The Facts. 80% of the jobs available at any one time are not listed on websites or in papers. This ’magic 80%’ of jobs can only to be discovered via strategic networking. Furthermore, this 80% of jobs are the ’superior’ positions; jobs at the best companies, jobs with the most responsibility and the best salaries. So why do you not know about them? Why are these jobs not listed on Monster.com? The reason is simple. Great positions don’t need to be advertised because they attract candidates with no effort. Take the management consulting field as an example. Job opportunities with a top consulting firm are extremely competitive; few positions are available at any one time since turnover is low. Suppose however that an ’associate position’ does become available. Even without an advertised opening, hundreds of candidates have already sent unsolicited resumes to the HR department. Since hiring is always best through people you trust, the ’friends of friends’ effect, the hiring manager will first comb his or her own contact list to think of friends who might be good for the position. If the hiring manager does not have someone in mind, the next group of people to learn about the opening will be current employees. Larger companies normally have an internal job listing board where positions are posted; otherwise general word of mouth marketing among employees may generate an additional list of candidates. (Note that all of the aforementioned candidate leads would be given priority over an anonymous online resume submission.)

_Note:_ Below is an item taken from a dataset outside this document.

Simulation summary

compound & symmetry & method & result \\
\hline
V$_3$WO$_4$(PO$_4$)$_4$ & #3 & r2SCAN+rVV10 & formation energy -2.5 eV/atom \\
Mn$_2$FeSi (110) surface & #216 & r²SCAN & adsorption energy of O by r2SCAN -1.384 eV \\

In summary, the likelihood a good consulting firm needing to publicly ’list’ a job opening online is very low. Based on the number of unsolicited resumes and the backlogs of qualified ’friends of friends,’ most open positions will never make it to the internet. Even if a firm does list a position online, the volume of applicants will be extraordinary. The lesson is that listing a position online is ONLY done because a firm does not have enough qualified candidates within its immediate network; otherwise why pay the hefty listing fee to Monster.com?